According to the Complaint, Silver Run II was formed in 2016 as a blank check company organized under the laws of Delaware. In August 2017, Silver Run II announced that it had entered into an agreement, subject to shareholder approval, to merge with two privately held companies, Alta Mesa and Kingfisher, in a deal initially valued at $3.8 billion. Alta Mesa was an oil and gas exploration and production company operating in the STACK play in the Anadarko Basin area of Oklahoma. Kingfisher specialized in the gathering, processing, and marketing of hydrocarbons from oil and gas producers. The two companies were closely related and shared overlapping and affiliated owners.
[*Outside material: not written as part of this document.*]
With r2SCAN+rVV10, we obtain for monoclinic Pu2I2Cl3 in #12 a calculated minimum direct energy gap of 0.29 eV and a calculated Eg (with SOC) of 0.21 eV.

The Complaint alleges that in early 2018, in order to secure shareholder support for the Acquisition, Silver Run II issued a materially false and misleading Definitive Merger Proxy Statement on Schedule M14A (the “Proxy”). The Proxy, which recommended that Silver Run II’s shareholders vote in favor of the Acquisition, allegedly included false and/or misleading statements of fact and omitted facts necessary to make the statements made therein not false or misleading in contravention of §§14(a) and 20(a) of the Exchange Act and SEC Rule 14a-9.
On April 29, 2019, the Court issued an Order appointing Lead Plaintiff and Counsel. On May 3, the Court issued an Order transferring the action to the Southern District of Texas for consolidation. On September 13, the Company issuer filed a Notice of Suggestion of Bankruptcy. On January 15, 2020, the Court issued an Order consolidating cases and appointing Co-Lead Plaintiffs and Counsel.